“How ever did they manage?” I’ve spent today at the Mesa Verde World Heritage Site in Colorado, tromping around pueblo sites and gazing at the cliff dwelling houses of the native peoples of the American southwest. It’s hot out – too hot. How ever did the people get water to drink and irrigate their corn? Simply eating and drinking in this arid environment would be such a problem. Then what comes to my mind is one definition I’ve read of a word that is so difficult to pin down: culture. “Culture,” goes this definition (one of many definitions), “is a set of solutions to problems.”
Problems and solutions? We might immediately turn to social geography for comment on societies developing in particular landscapes, or to cultural anthropology for comment on groups working together in systems of social cohesion. Myself, though, I head for the usual place. I think about Theory of Knowledge.

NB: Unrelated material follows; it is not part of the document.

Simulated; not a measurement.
{"material": "YRh₂ on AlN(0001)", "family": "contacts to nitride semiconductors", "design": {"semiconductor": "AlN", "face": "(0001)", "contact": "YRh2"}, "name": "YRh₂ on AlN(0001)", "semiconductor": "AlN", "semiconductor_face": "(0001)", "contact": "YRh2", "contact_structure": "relaxed from COD 1537870", "contact_space_group": "Fd-3m", "spin": "none, so any magnetic order is left out", "terminating_element": null, "segregated_element": null, "method": "Periodic cells of alternating semiconductor and contact, each with two interfaces and its own orientation of the contact, which takes the strain. The learned potential PET-MAD chose each cell's endings and arrangement. Our DFT code then relaxed all but the semiconductor's middle in r²SCAN (PAW, 480 eV). A barrier joins r²SCAN's Fermi level to the bulk's HSE06 band edges through the electrostatic potential in that middle, with spin–orbit coupling in the valence edge. It is the named face's, and the interface energy is the mean of that face's and the opposite one's. The interface energy is against the bulk semiconductor and the strained contact, whose strain energy is the learned potential's, at the chemical potentials given, which are in the middle of any range that is left free, and against the pure element for any added atoms. That with no reservoir has each cell at the potentials that favour it least, of those that the two crystals allow. A relaxation has settled once its forces are under 0.12 eV/Å and the next step promises under 0.03 eV, or once they are under 0.35 eV/Å and two steps have gained under 0.03 eV.", "check_against_measurements": {"summary": "This method failed its comparison with measurements on such contacts. Against published electron barriers of 13 contacts on GaN and AlN, it was 1.16 eV off (root mean square), though studies of n-type and p-type layers differ by more than that among themselves. Within one study, the difference between two contacts was 1.00 eV off, which is worse than the 0.42 eV of predicting none. AlGaN₂, BN, most compounds and interface energies are unchecked. That comparison came before the search was made to favour stoichiometric faces, and a rerun of most of its cases was still worse than predicting none. The calculated gaps of GaN and AlN are 3.15 and 5.61 eV, against a measured 3.43 (Liu et al., MRS Proceedings) and 6.02 (Physical Review B 82, 075208, 2010). So these values are this method's, and aren't known to be a real contact's.", "properties": {}}, "notes": ["with one cell, the barrier is that of the arrangement found, and another search could give a different one", "on this polar face the barrier is rough, as the potential's slope in the semiconductor's middle is followed in a straight line to the face", "every interface is clean and at 0 K; the search lets the outer 3 to 4 Å of each crystal mix, which for a reactive metal can take up most or all of the contact, as that may be only 11 Å thick", "the search is short and can miss the lowest arrangement, and the barriers have no image lowering or band bending", "the k-mesh is shifted to leave out the zone's centre, so states at a band's very edge aren't sampled; a negative barrier means that the Fermi level lies in the band, and its size is rough", "VASP supplied the band edges' small steps from the k-mesh to the true extrema, and the spin–orbit shift", "in choosing the cells, any more or less N than a stoichiometric face has was priced at whichever end of the semiconductor's range of chemical potentials favours it least", "the search could add or remove outer atoms, so the element that meets the contact needn't be the one that usually ends this face"], "electron_barrier_eV": 2.97, "hole_barrier_eV": 2.64, "hse06_band_gap_eV": 5.61, "interface_energy_J_per_m2": 1.62, "interface_energy_with_no_reservoir_J_per_m2": 2.0, "values_are": "means over the cells", "cells_without_a_result": 0, "barrier_standard_error_eV": 0.27, "barrier_standard_error_is": "from the 0.27 eV by which such a contact's cells usually scatter", "chemical_potentials_against_the_elements_eV": {"Al": -1.63, "N": -1.63, "Y": -1.18, "Rh": -0.59}, "cells": [{"contact_face": "(111)", "contact_strains_percent": [1.5, 1.5], "area_angstrom2": 25.1, "formula": "Al26N26Rh12Y7", "electron_barrier_eV": 2.97, "hole_barrier_eV": 2.64, "interface_energy_J_per_m2": 1.62, "rough_electron_barrier_at_the_opposite_face_eV": 1.8, "k_mesh": [6, 6, 1], "largest_force_eV_per_angstrom": 0.134, "relaxation_settled": true, "thickest_mixed_layer_angstrom": 0.0, "contact_atoms": 19, "contact_atoms_over_3.6_angstrom_from_the_semiconductors": 12, "structure_from_the_learned_potential": {"lattice_angstrom": [[0.0, 5.38, 0.0], [-4.659, -2.69, 0.0], [1.373, 0.982, 35.542]], "species": ["Y", "Rh", "Rh", "Rh", "Y", "Rh", "Y", "N", "N", "N", "Al", "Al", "Al", "N", "N", "N", "Al", "Al", "Al", "N", "N", "N", "Al", "Al", "Al", "N", "N", "N", "Al", "Al", "Al", "N", "N", "N", "Al", "Al", "Al", "N", "N", "N", "Al", "Al", "Al", "N", "N", "N", "Al", "Al", "Al", "N", "N", "N", "Al", "Al", "Al", "N", "N", "Al", "Al", "Y", "Rh", "Rh", "Rh", "Y", "Rh", "Y", "Rh", "Rh", "Rh", "Y", "Rh"], "cartesian_positions_angstrom": [[-1.567, 0.887, -15.865], [-1.536, 3.654, -14.302], [-3.845, 2.16, -14.279], [-3.983, -0.471, -14.295], [-1.558, 0.893, -12.533], [-0.032, 3.567, -12.074], [-3.112, -1.795, -12.009], [-1.591, 2.67, -10.336], [-3.074, -0.028, -10.333], [0.004, 0.037, -10.334], [-1.511, 4.488, -9.655], [-3.122, 1.75, -9.656], [-0.028, 1.822, -9.653], [-1.547, 4.481, -7.788], [-3.109, 1.788, -7.789], [-0.003, 1.798, -7.787], [-3.105, -0.004, -7.163], [0.001, 0.002, -7.163], [-1.557, 2.689, -7.163], [-3.106, -0.001, -5.284], [-0.0, -0.001, -5.284], [-1.554, 2.689, -5.283], [-0.0, 1.792, -4.671], [-1.553, 4.482, -4.671], [-3.106, 1.792, -4.671], [0.0, 1.793, -2.781], [-1.553, 4.483, -2.781], [-3.106, 1.793, -2.781], [-3.106, 0.0, -2.193], [0.0, 0.0, -2.193], [-1.553, 2.69, -2.193], [-3.106, 0.0, -0.294], [0.0, 0.0, -0.294], [-1.553, 2.69, -0.294], [0.0, 1.793, 0.294], [-1.553, 4.483, 0.294], [-3.106, 1.793, 0.294], [0.0, 1.793, 2.193], [-1.553, 4.483, 2.193], [-3.106, 1.793, 2.193], [-3.106, 0.0, 2.781], [0.0, 0.0, 2.781], [-1.553, 2.69, 2.781], [-3.104, -0.002, 4.673], [-0.002, -0.001, 4.673], [-1.554, 2.695, 4.801], [0.047, 1.766, 5.25], [-1.553, 4.542, 5.264], [-3.154, 1.764, 5.251], [0.027, 1.771, 7.163], [-3.129, 1.771, 7.166], [-1.552, -0.863, 7.201], [-1.552, 2.686, 7.256], [-4.642, -2.687, 7.859], [-3.123, -0.001, 7.861], [-4.526, -2.632, 9.691], [-3.23, 0.049, 9.695], [-3.23, 1.721, 10.571], [-4.504, -0.974, 10.603], [-1.542, -0.736, 11.083], [-1.523, 1.926, 12.411], [-3.842, -2.17, 12.776], [-3.868, 0.573, 12.799], [-1.639, -0.817, 14.336], [-0.222, 1.841, 14.776], [-3.215, 1.859, 15.4], [-0.938, 3.204, 16.966], [-3.278, -0.822, 16.935], [-0.93, 0.516, 16.98], [-3.296, 1.87, 18.626], [-1.765, -0.829, 19.12]]}, "structure_relaxed_in_r2scan": {"lattice_angstrom": [[0.0, 5.38, 0.0], [-4.659, -2.69, 0.0], [1.458, 1.033, 35.465]], "species": ["Y", "Rh", "Rh", "Rh", "Y", "Rh", "Y", "N", "N", "N", "Al", "Al", "Al", "N", "N", "N", "Al", "Al", "Al", "N", "N", "N", "Al", "Al", "Al", "N", "N", "N", "Al", "Al", "Al", "N", "N", "N", "Al", "Al", "Al", "N", "N", "N", "Al", "Al", "Al", "N", "N", "N", "Al", "Al", "Al", "N", "N", "N", "Al", "Al", "Al", "N", "N", "Al", "Al", "Y", "Rh", "Rh", "Rh", "Y", "Rh", "Y", "Rh", "Rh", "Rh", "Y", "Rh"], "cartesian_positions_angstrom": [[-1.609, 0.858, -16.033], [-1.583, 3.568, -14.381], [-3.922, 2.189, -14.341], [-3.948, -0.468, -14.368], [-1.584, 0.877, -12.777], [-0.088, 3.541, -12.114], [-3.135, -1.799, -11.999], [-1.59, 2.692, -10.283], [-3.09, -0.031, -10.281], [0.02, 0.028, -10.273], [-1.515, 4.501, -9.661], [-3.112, 1.747, -9.658], [-0.037, 1.82, -9.658], [-1.546, 4.48, -7.764], [-3.11, 1.788, -7.763], [-0.002, 1.801, -7.763], [-3.102, -0.003, -7.17], [0.001, 0.004, -7.172], [-1.557, 2.689, -7.169], [-3.105, -0.004, -5.273], [0.003, 0.002, -5.274], [-1.556, 2.691, -5.272], [-0.002, 1.794, -4.678], [-1.551, 4.484, -4.678], [-3.106, 1.791, -4.678], [0.0, 1.793, -2.781], [-1.553, 4.483, -2.781], [-3.106, 1.793, -2.781], [-3.106, 0.0, -2.193], [0.0, 0.0, -2.193], [-1.553, 2.69, -2.193], [-3.106, 0.0, -0.294], [0.0, 0.0, -0.294], [-1.553, 2.69, -0.294], [0.0, 1.793, 0.294], [-1.553, 4.483, 0.294], [-3.106, 1.793, 0.294], [0.0, 1.793, 2.193], [-1.553, 4.483, 2.193], [-3.106, 1.793, 2.193], [-3.106, 0.0, 2.781], [0.0, 0.0, 2.781], [-1.553, 2.69, 2.781], [-3.105, -0.001, 4.678], [-0.004, -0.003, 4.678], [-1.552, 2.694, 4.668], [-0.003, 1.794, 5.265], [-1.555, 4.482, 5.284], [-3.104, 1.795, 5.265], [-0.004, 1.796, 7.153], [-3.106, 1.791, 7.153], [-1.553, -0.894, 7.199], [-1.556, 2.68, 7.744], [-4.643, -2.679, 7.786], [-3.122, 0.007, 7.79], [-4.522, -2.6, 9.633], [-3.232, 0.087, 9.641], [-3.087, 1.813, 10.361], [-4.65, -0.889, 10.383], [-1.542, -0.824, 10.836], [-1.52, 1.913, 12.4], [-3.841, -2.148, 12.636], [-3.866, 0.586, 12.655], [-1.626, -0.79, 14.126], [-0.141, 1.883, 14.676], [-3.189, 1.9, 15.218], [-0.912, 3.243, 16.799], [-3.232, -0.792, 16.778], [-0.908, 0.531, 16.799], [-3.26, 1.885, 18.452], [-1.722, -0.808, 18.957]]}}], "notes_on_the_results": {"notes": ["the search could add or remove atoms at the chemical potentials given, as if from a reservoir, and the interface energy includes what that gained; had the two crystals been their only source, with pure elements left over, the same cells would give 2.00 J/m², or less if those elements reacted in turn"]}, "run_times": ["structure search with the learned potential PET-MAD (71 atoms): 300 s on 16 vCPUs (Intel Xeon).", "r²SCAN relaxation in our DFT code (71 atoms): 185 s on 16 vCPUs (Intel Xeon).", "r²SCAN single point in our DFT code (71 atoms): 104 s on 16 vCPUs (AMD EPYC)."]}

How did the Anasazi people know how to survive? Actually walking through an ancient pueblo or descending a ladder into an underground kiva encourages a visitor to feel intensely – even physically – how practical knowledge connects people, and how much it matters. Thirsty, I look for cisterns and want to know how they stored scarce water. I’m impressed by all they figured out – and how they applied their TOK ways of knowing to discover and test solutions.

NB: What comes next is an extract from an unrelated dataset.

0.9085], ["O", 0.6856, 0.5756, 0.8227], ["O", 0.9739, 0.4983, 0.6339], ["O", 0.1817, 0.3485, 0.6943], ["Zr", 0.2563, 0.5778, 0.6728], ["O", 0.2778, 0.6778, 0.8368], ["N", 0.0015, 0.5249, 0.9628], ["O", 0.5005, 0.9747, 0.9636], ["O", 0.0093, 0.974, 0.962], ["O", 0.1436, 0.3005, 0.8672], ["N", 0.7814, 0.9747, 0.9268], ["O", 0.926, 0.294, 0.8427], ["O", 0.6077, 0.2519, 0.8751], ["Zr", 0.2803, 0.6553, 0.7949], ["O", 0.8088, 0.132, 0.6356], ["Zr", 0.5573, 0.8676, 0.9339], ["O", 0.5148, 0.5072, 0.6331], ["Si", 0.5369, 0.0294, 0.8176], ["O", 0.4898, 0.4923, 0.9659], ["O", 0.6403, 0.7994, 0.967], ["Zr", 0.5781, 0.5347, 0.674], ["O", 0.3537, 0.1864, 0.6333], ["O", 0.1785, 0.7469, 0.92], ["O", 0.6649, 0.8472, 0.6323], ["O", 0.6566, 0.9678, 0.6816], ["O", 0.4173, 0.3879, 0.7901], ["Si", 0.7339, 0.9024, 0.7026], ["Si", 0.6599, 0.3853, 0.8981], ["O", 0.0387, 0.8734, 0.7539], ["Zr", 0.9336, 0.8234, 0.6674], ["O", 0.9507, 0.6025, 0.7369], ["Si", 0.1567, 0.6762, 0.9517], ["O", 0.6921, 0.3645, 0.9668], ["O", 0.0947, 0.793, 0.862], ["O", 0.4078, 0.4661, 0.7352], ["O", 0.5043, 0.9958, 0.8533], ["N", 0.892, 0.1072, 0.7687], ["O", 0.3084, 0.6385, 0.6316], ["Si", 0.9992, 0.8624, 0.872], ["O", 0.3287, 0.7865, 0.6791], ["Zr", 0.0483, 0.0608, 0.7582], ["Zr", 0.8221, 0.8141, 0.9364], ["O", 0.3763, 0.0462, 0.6775], ["O", 0.6164, 0.6973, 0.9163], ["O", 0.8021, 0.4051, 0.9163]]}, "structure_after_r2scan": {"lattice_angstrom": [[9.228, 5.328, 0.0], [-9.228, 5.328, 0.0], [0.0, 0.0, 45.832]], "sites_fractional": [["Si", 0.9965, 0.5009, 0.5978], ["Si", 0.1734, 0.8371, 0.5989], ["Si", 0.9977, 0.9992, 0.5985], ["Si", 0.1648, 0.3326, 0.5988], ["Si", 0.3296, 0.6609, 0.5972], ["Si", 0.3372, 0.1705, 0.5981], ["Si", 0.5016, 0.5007, 0.5978], ["Si", 0.6646, 0.8322, 0.5963], ["Si", 0.4978, 0.9964, 0.5975], ["Si", 0.6683, 0.3372, 0.5975], ["Si", 0.8353, 0.6695, 0.5972], ["Si", 0.8301, 0.1629, 0.5984], ["C", 0.165, 0.667, 0.5846], ["C", 0.3352, 0.0026, 0.5843], ["C", 0.1664, 0.1663, 0.5854], ["C", 0.3323, 0.4961, 0.5842], ["C", 0.4969, 0.8299, 0.5834], ["C", 0.5016, 0.3346, 0.584], ["C", 0.6675, 0.6679, 0.584], ["C", 0.8332, 0.0001, 0.5837], ["C", 0.666, 0.1667, 0.5851], ["C", 0.8332, 0.5017, 0.5829], ["C", 0.0045, 0.8364, 0.5851], ["C", 0.9973, 0.3324, 0.5856], ["Si", 0.1659, 0.6669, 0.5432], ["Si", 0.3336, 0.0004, 0.5431], ["Si", 0.1666, 0.1666, 0.5435], ["Si", 0.3331, 0.4988, 0.5431], ["Si", 0.4991, 0.8323, 0.5427], ["Si", 0.5003, 0.3336, 0.543], ["Si", 0.6666, 0.6667, 0.5429], ["Si", 0.8336, 0.0003, 0.5428], ["Si", 0.6666, 0.1667, 0.5433], ["Si", 0.8333, 0.5004, 0.5426], ["Si", 0.0013, 0.834, 0.5434], ["Si", 0.9991, 0.3328, 0.5435], ["C", 0.1667, 0.5, 0.5294], ["C", 0.3333, 0.8333, 0.5294], ["C", 0.1667, 1.0, 0.5294], ["C", 0.3333, 0.3333, 0.5294], ["C", 0.5, 0.6667, 0.5294], ["C", 0.5, 0.1667, 0.5294], ["C", 0.6667, 0.5, 0.5294], ["C", 0.8333, 0.8333, 0.5294], ["C", 0.6667, 1.0, 0.5294], ["C", 0.8333, 0.3333, 0.5294], ["C", 0.0, 0.6667, 0.5294], ["C", 0.0, 0.1667, 0.5294], ["Si", 0.1667, 0.5, 0.488], ["Si", 0.3333, 0.8333, 0.488], ["Si", 0.1667, 1.0, 0.488], ["Si",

I’m impressed, too, with the shared knowledge they constructed over time so that the society as a whole could flourish. They developed better and better building methods so that their houses were less likely to burn — and so that by the end of the 13th century they were able to build the elaborate structures of the Cliff Palace at Mesa Verde. They learned to use the natural materials around them. They developed agriculture, wove baskets, made splendidly decorated pottery, and established trade routes. Their shared knowledge – built up and passed on culturally – gave them so much more than mere survival.

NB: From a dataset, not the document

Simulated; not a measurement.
{"material": "amorphous Si₀.₈Al₀.₂O₁.₉ on monolayer WSe₂", "family": "amorphous insulators on monolayer channels", "design": {"channel": "WSe2", "host": "Si", "guest": "Al", "share": 0.2, "nitrogen": 0}, "what": "one periodic stack of amorphous Si₀.₈Al₀.₂O₁.₉ and monolayer WSe₂, with two interfaces", "formula": "Al10W12H8O99Se24Si40", "method": "A stack is periodic, with one perfect trigonal prismatic sheet of 12 formula units between the two faces of a film of the insulator. The film was melted and quenched alone by the learned potential PET-MAD, with every mass set to 25 u, and four hydrogens on each face, which extra anions balance (two H₂O in an oxide). Restraints kept it within 21 Å, the anions apart, and each hydrogen on an anion near its face. That potential, with D3's dispersion, laid the sheet on the film and set the stack's height. Then r²SCAN+rVV10 relaxed its atoms for up to about eight steps at Γ, and r²SCAN at one other k-point lined up the sheet and the film's middle by the potentials at their atoms. The insulator's edges are medians over 6 cells of the glass alone, which PET-MAD quenched and r²SCAN relaxed. They are from PBE0 with 1/ε∞ of exact exchange, in one snapshot of PET-MAD's zero-point and 300 K vibrations. The sheet is cut from the 2H crystal, as r²SCAN+rVV10 relaxes that. Its edges are the free sheet's in HSE06, each moved as spin–orbit coupling moves r²SCAN's. The code is our DFT code, but for the crystal, the spin–orbit shifts and the glass's ε∞, which are VASP's.", "check_against_measurements": {"summary": "This method failed its check, against 20 barriers for holes by photoemission on MoS₂ and WS₂ of one or more layers. A change of insulator was 1.31 eV off (root mean square), where 0.5 was allowed and predicting no change gives 1.28. The values were 1.0 eV off, and the worst, one each of TiO₂ and ZnO, 2.5 eV. Three changes of channel on silica were 0.95 eV off, against 0.57. Six conduction edges by internal photoemission were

I’m inclined in any case to be impressed by what smart people figure out in any field. But there’s something powerful about confronting a land that seems so inhospitable and recognizing what score you’d get yourself on a survival test.
I’m pleased that Indigenous Knowledge has been added to the TOK course — regardless of whether particular TOK classes ever pursue it. Its inclusion says clearly that in TOK knowledge is not just the province of philosophers or academic specialists. It is constructed and claimed by all people of the world, past and present. As we speak of “shared knowledge” we are referring not only to the depersonalized methodologies of many academic areas of knowledge but also (with appropriate comparisons) to the sharing of cultural groups — such as the Anasazi constructing, in vast and arid canyons, an entire way of life.
I return to my air-conditioned car and escape the heat. As we descend the paved road from the high mesa, to join the highway below, I’m still musing, “How ever did they manage?” Surely the most impressive of all human achievements is knowledge.